The carbon footprint of a Li-ion battery with the same chemistry and capacity can vary by up to three times depending on the production process used. Therefore, it's essential to consider the details of the materials and assembly process when manufacturing these batteries.Electric vehicles equipped with batteries manufactured in France using low-carbon materials have a lower carbon footprint (including both manufacturing and use) than ICE vehicles, approximately two and a half years after their start of use. However, with batteries made from carbon-intensive materials manufactured in China, it takes six years of use for the vehicle to reach the "kilometer tipping point.”

We believe that EU carbon footprinting standards should consider the origin and manufacturing process of the materials used. Additionally, the EU should set ambitious carbon performance thresholds for batteries in order to help build a European low-carbon battery industry, and avoid importing batteries from China or produced on European soil by Asian industries with a high carbon value chain.
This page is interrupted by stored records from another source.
Simulation summary

- Dy1 Ni4 Sc1 in F4̄3m: r2SCAN meta-GGA formation energy from the elements -0.45 eV/atom
- Li1 P9 Si1 Zn5 in Pnma: r2SCAN meta-GGA formation energy from the elements -0.32 eV/atom
- Ge2 Ru1 Th1 in Cmcm: r2SCAN meta-GGA formation energy from the elements -0.70 eV/atom
- Cl1 Se1 Ti1 in P2₁/m: r2SCAN+rVV10 formation energy from the elements -1.62 eV/atom
- Cs1 Ir1 Si1 in P4/nmm: DFT (PBE) formation energy from the elements -0.40 eV/atom
- Al2 Ba4 O11 Zr2 in P6₃/mmc: r2SCAN meta-GGA formation energy from the elements -3.39 eV/atom
- BaSc4Au3Ge in P4/nmm: r2SCAN meta-GGA formation energy from the elements -0.80 eV/atom
- Os2 Si2 Tb1 in I4/mmm: r2SCAN meta-GGA formation energy from the elements -0.80 eV/atom
- marcasite-type ruthenium diarsenide in Pnnm: r2SCAN+rVV10 formation energy from the elements -0.47 eV/atom
- Ba2ZnAsN in P21/m: r2SCAN meta-GGA formation energy from the elements -0.94 eV/atom
- Al2 Ge2 La1 in P3̄m1: DFT (PBE) formation energy from the elements -0.47 eV/atom
- Ba3CaTb8Pd4O20 in I4: r2SCAN meta-GGA formation energy from the elements -2.96 eV/atom
- KHgF3 in R3m: r2SCAN meta-GGA formation energy from the elements -2.15 eV/atom
- H5 K3 Mg1 in P4/mmm: r2SCAN meta-GGA formation energy from the elements -0.34 eV/atom
- B6 Ta2 V1 in P6/mmm: r2SCAN meta-GGA formation energy from the elements -0.72 eV/atom
- Ba5Nb2O10 in C2: r2SCAN meta-GGA formation energy from the elements -3.09 eV/atom
- K2Si4O9 in P-3: r2SCAN meta-GGA formation energy from the elements -2.84 eV/atom; vs observed: K2Si4O9 (triclinic, P-1): formation enthalpy -4315.8 kJ/mol (298 K)
- TbTh2Al6 in P6/mmm: r2SCAN meta-GGA formation energy from the elements -0.50 eV/atom
- Cs1 Mo1 O6 Te1 in C2: r2SCAN meta-GGA formation energy from the elements -1.77 eV/atom
- Cu1 Ge3 V4 in I4/mcm: DFT-LDA formation energy from the elements -0.33 eV/atom
- I1 Rh1 Te1 in P3m1: r2SCAN+rVV10 formation energy from the elements -0.40 eV/atom
- ScIrBi in F-43m: DFT (PBE) formation energy from the elements -0.59 eV/atom
- Ba2PdF6 in Cmce: r2SCAN+rVV10 formation energy from the elements -3.30 eV/atom
- As2 Cs1 Li1 Ru2 in P4mm: r2SCAN+rVV10 formation energy from the elements -0.47 eV/atom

DFT results

Formula; System; Method; Remark; Result
Mo(110) with half a monolayer of O adsorbed at three-fold hollows in a (2×1) pattern; C atom (bonded to 3 H and C) of intact adsorbed butanal, coverage 0.89 per nm²; PBEsol ΔSCF on r2SCAN+rVV10 geometries; "not checked against measurements; the hole is probably overscreened in this small cell"; core-level C 1s binding-energy shift (relative to C bonded to 3 H and C in gaseous butanal, after adding the adsorbate-free surface's work function) -1.00 eV
1 ML H(fcc)/Ru(0001); C atom (bonded to 2 H, N and C) of intact adsorbed BuNH2, coverage 0.99 per nm²; RPBE ΔSCF on r2SCAN+rVV10 geometries; "not checked against measurements; the hole is probably overscreened in this small cell"; core-level C 1s binding-energy shift (relative to C bonded to 2 H, N and C in gaseous BuNH2, after adding the adsorbate-free surface's work function) -0.49 eV
amorphous Al2O3 with 7.2 OH per nm²; "C atom (bonded to H and 2 N; one of 2 alike) of intact adsorbed 1,2,4-triazole, coverage 0.90 per nm²"; r2SCAN ΔSCF on r2SCAN+rVV10 geometries; "not checked against measurements; one small patch, and a learned potential made the glass; the surface is metastable, as it has a lower form; less sure, as electrons probably drifted into a level that the hole pulls down"; "core-level C 1s binding-energy shift (relative to C bonded to H and 2 N in gaseous triazole, 1.32 and 1.36 Å from its heavy neighbours) -0.02 eV; final-state (screening) part of the C 1s shift (relative to C bonded to H and 2 N in gaseous triazole, 1.32 and 1.36 Å from its heavy neighbours) -1.06 eV"
Si(100)-(2×1) with every dimer capped by one OH and one H, the OH groups aligned on one side of the row; "C atom (in C4H8O; bonded to H, O and C, and to Si of the surface) of reacted butanal (inserted into a surface Si-Si bond), coverage 0.85 per nm²"; HSE06 ΔSCF on r2SCAN+rVV10 geometries; "not checked against measurements; other products may be lower"; core-level C 1s binding-energy shift (relative to C bonded to H, O and C in gaseous butanal) -3.71 eV
α-cristobalite SiO2(101) with 4.9 Q³ silanols/nm²; "C atom (in C3H7ClSi; bonded to 2 H, C and Si) of the adsorbed product of the step O-Si(nPr)Cl2* + H → O-Si(nPr)Cl* + HCl (earlier: Si(nPr)Cl3 binds at O-H and loses Cl as HCl), coverage 0.61 per nm²"; PBEsol ΔSCF on r2SCAN+rVV10 geometries; "not checked against measurements; the product may have lower forms"; core-level C 1s binding-energy shift (relative to C bonded to 2 H, C and Si in gaseous Si(nPr)Cl3) -0.67 eV
hydroxylated monoclinic HfO2(-111) surface (2.3 terminal OH/nm², 2.3 bridging OH/nm²); "C atom (in C7H9Ru; bonded to 3 C and Ru) of the adsorbed product of the step O-H* + Ru(EtCp)(dmpd) → O-Ru(EtCp)* + Hdmpd (dmpd = 2,4-dimethylpentadienyl), coverage 0.76 per nm²"; HSE06 ΔSCF on r2SCAN+rVV10 geometries; "not checked against measurements; the product may have lower forms"; core-level C 1s binding-energy shift (relative to C bonded to 3 C and Ru in gaseous Ru(EtCp)(dmpd), 1.42, 1.43, 1.50 and 2.23 Å from its heavy neighbours) 0.08 eV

Calculated properties

r2SCAN+rVV10 run on free-standing (111) slab of polar orthorhombic (Pca21) HfO2 with 5 cation layers, spontaneous polarization along c, positive termination gains 1 F⁻ and negative termination gains 1 H⁺, both per 45 Å² (remark: not checked against measurements) finished: surface stress along the cell's 7.11 Å edge (positive if tensile) = 4.18 N/m, surface stress perpendicular to the cell's 7.11 Å edge (positive if tensile) = 3.16 N/m, magnitude of the shear surface stress along the cell's 7.11 Å edge = 0.01 N/m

{"compound": "(2×2) phase of fcc-site O on Ir(111) at 1/4 ML coverage", "system": "surface Ir atom (bonded to 9 Ir, and to Xe of the adsorbate; 1.2 Å below the adsorbate-free surface's top heavy atom) beside reacted XeF2 (split into Xe (on Ir) and 2 × F (on Ir)), adsorbed at a surface density of 0.98 × 10¹⁴ per cm²", "method": "PBEsol ΔSCF on r2SCAN+rVV10 geometries", "remark": "its lab check passed, but had no case like this; other products may be lower", "core-level Ir 4f7/2 binding energy (from the Fermi level, calibrated to one measured line) [eV]": 60.25, "core-level Ir 4f7/2 binding-energy shift (relative to the substrate's own line) [eV]": -0.56}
| crystal | space group | case | theory | remark | result |
|---|---|---|---|---|---|
| S3 Sn1 Sr1 | Pnma | Al_{Sn} center | r²SCAN with HSE06 band edges | - | number of unpaired electrons in the +1 charge state 0.00; number of unpaired electrons in the 0 charge state 1; number of unpaired electrons in the -1 charge state 0.00 |
| O9 Sr3 W2 | C2/c | v_{W} center | r²SCAN with HSE06 band edges | further charges may be stable | number of unpaired electrons in the -1 charge state 1; number of unpaired electrons in the -2 charge state 0.00; number of unpaired electrons in the -4 charge state 0.00; number of unpaired electrons in the -6 charge state 0.00 |
| Ba3 O6 Y2 | I4/mmm | Mg_{Y} center | r²SCAN with HSE06 band edges | - | number of unpaired electrons in the +1 charge state 0.00; number of unpaired electrons in the 0 charge state 1; number of unpaired electrons in the -1 charge state 0.00 |
| AgScS2 | P-3m1 | interstitial S | r²SCAN with HSE06 band edges | - | number of unpaired electrons in the +2 charge state 2; number of unpaired electrons in the +1 charge state 1; number of unpaired electrons in the 0 charge state 0.00; number of unpaired electrons in the -2 charge state 0.00 |
| Hf3ZrO8 | P1 | O vacancy, site 1a at 0.34 0.64 0.6 | r²SCAN with HSE06 band edges | further charges may be stable | number of unpaired electrons in the +2 charge state 0.00; number of unpaired electrons in the +1 charge state 1; number of unpaired electrons in the 0 charge state 0.00 |
| Hg1 In4 P4 S1 | R3m | v_{Hg} center | r²SCAN+rVV10 with HSE06 band edges | - | number of unpaired electrons in the +2 charge state 0.00; number of unpaired electrons in the -1 charge state 1; number of unpaired electrons in the -2 charge state 0.00 |
| Ag2Zr(SeO3)2F2 | Cmce | Zr vacancy | r²SCAN with HSE06 band edges | further charges may be stable | number of unpaired electrons in the -2 charge state 0.00; number of unpaired electrons in the -3 charge state 1; number of unpaired electrons in the -4 charge state 0.00 |
| Ga1 O6 Sc3 | R-3 | Zr_{Sc} center | r²SCAN with HSE06 band edges | further charges may be stable | number of unpaired electrons in the +1 charge state 0.00; number of unpaired electrons in the 0 charge state 1 |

Computed values

clean Cu(111) surface versus an a-SiO₂ surface with 4.1 OH groups per nm², initial uptake of bis(tert-butylimido)bis(dimethylamido)molybdenum with no inhibitor, precursor at 10 Pa / transition-state theory on optB88-vdW//r2SCAN+rVV10 (no better than guessing on published processes) (remark: r2SCAN+rVV10 missed its lab check on sticking probabilities; first steps on ideal surfaces, not a film's selectivity; one patch of a glass that a learned potential made; the slab has a lower form; this approach missed its lab check on selectivity; uptake on SiO2 may be too high) / log10 of the ratio of the uptake rate on Cu(111) to that on SiO₂ at 150 °C: -1.5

First-principles data

| formula | symmetry | system | theory | static dielectric constant |
|---|---|---|---|---|
| monoclinic Cs3RbLi2P2 | Pm | uniaxial strain ε = +3% along [100] | r²SCAN | 13.7 |
| tetragonal Rb2TaSCl5 | I4mm | - | r²SCAN | 6.9 |
| Ba2ScBiO6 | R-3 | - | GGA-PBEsol | 29.3 |
| ZnAl2SnO6 | R3 | - | r²SCAN | 12.3 |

Formula & Space group & Theory & Remark & Formation enthalpy [eV atom⁻¹] & lab value \\
\hline
Hg₈S₃Se₅ & R3m & DFT (PBEsol) & - & -0.2 & - \\
GeNi₂SiTi₂ & P4mm & r²SCAN-L & - & -0.7 & - \\
indium gallium aluminum arsenide InGa₃AlAs₅ & R3m & r2SCAN meta-GGA & - & -0.5 & - \\
barium lanthanum nitride BaLaN & P4/nmm & r2SCAN meta-GGA & - & -0.9 & - \\
Y-Cu-Au compound Y₂CuAu & Fm-3m & DFT-LDA & - & -0.6 & - \\
AgBaScSeTe₂ & Cmcm & r2SCAN meta-GGA & - & -1.5 & - \\
AlB2-type hafnium diboride & P6/mmm & r2SCAN meta-GGA & - & -1.1 & formation enthalpy = -326.4 kJ/mol \\
Y-Ru-Ir-Ga compound YRuIrGa₂ & I-4m2 & PET-OMat-S (machine-learned potential) & - & -0.6 & - \\
AsFrNa₂Se₄ & I-42m & r2SCAN meta-GGA & - & -0.9 & - \\
scandium bismuth telluride Sc₄Bi₃Te & Cmmm & DFT (PBEsol) & - & -0.9 & - \\
Hf3Pt2Au & P4/mmm & r2SCAN meta-GGA & - & -0.8 & - \\
Ca-Zr-Pt-Sn compound CaZrPt₂Sn & I-4m2 & r2SCAN meta-GGA & - & -0.9 & - \\
Ga₂In₂S₂SeTe & Cm & rVV10 & - & -0.5 & - \\
Tl2TaSI5 & I4mm & optB88-vdW & - & -0.9 & - \\
potassium lithium niobium oxide K₂LiNbO₄ & I-4 & DFT (PBEsol) & - & -2.3 & - \\
magnesium indium telluride & P-42m & BLYP & - & -0.6 & - \\
Pt-Pd-Mg compound PtPd₂Mg & P4/mmm & r2SCAN meta-GGA & - & -0.5 & - \\
barium platinum silicide Ba₂PtSi & R3m & HSE06 hybrid DFT & doubtful: it includes the strain energy of another functional's geometry & -0.7 & - \\
MgPt6Sn & P4/mmm & r2SCAN meta-GGA & - & -0.5 & - \\
Cd₄SeTe₃ & Amm2 & DFT (PBEsol) & - & -0.4 & - \\
Mo4Rh3Pt & Cmm2 & PET-OMat-S (machine-learned potential) & - & -0.3 & - \\
zirconium titanium silicide ZrTiSi₂ & Pmc2₁ & r²SCAN+rVV10 & - & -0.9 & - \\
Li₃NbSe₃Te & R3m & r2SCAN meta-GGA & - & -1.1 & - \\
Ni-Al compound NiAl₄ & I4/mmm & MS1 & - & -0.3 & - \\
cadmium orthosilicate & P-3m1 & DFT (PBEsol) & - & -1.8 & - \\
mercury gallium aluminum selenide HgGaAlSe₄ & I-4 & PET-OMAD-S+D3(BJ) (machine-learned potential) & - & -0.5 & - \\
cesium potassium indium chloride CsK₂InCl₄ & P2/m & r²SCAN+rVV10 & - & -1.9 & - \\
potassium indium selenide KInSe₂ & I-4m2 & TPSS & - & -0.9 & - \\
Ge2Sn2S3Se & Cm & SevenNet-l3i5 (machine-learned potential) & - & -0.3 & - \\
AsPS₆Ti & R3 & rVV10 & - & -0.6 & - \\
CsRbSiH6 & F-43m & RPA@r²SCAN & - & -0.3 & - \\
Y6Si3Te2S & C2/m & r2SCAN meta-GGA & - & -1.3 & - \\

Although there have been significant improvements in calculating the carbon footprint of Li-ion batteries, such as specifying the carbon footprint by production process for lithium, graphite, and nickel and assembly emissions by country of production, there still are areas of improvement.

 

Season 2 of this work on batteries could focus on:

1/ refining the model:

  • emissions from production of manganese and cobalt
  • the manufacture of PRECAM and CAM
  • assembly yields
  • recycling

2/ being prescriptive on the carbon performance thresholds of batteries and the data to be reported by battery producers.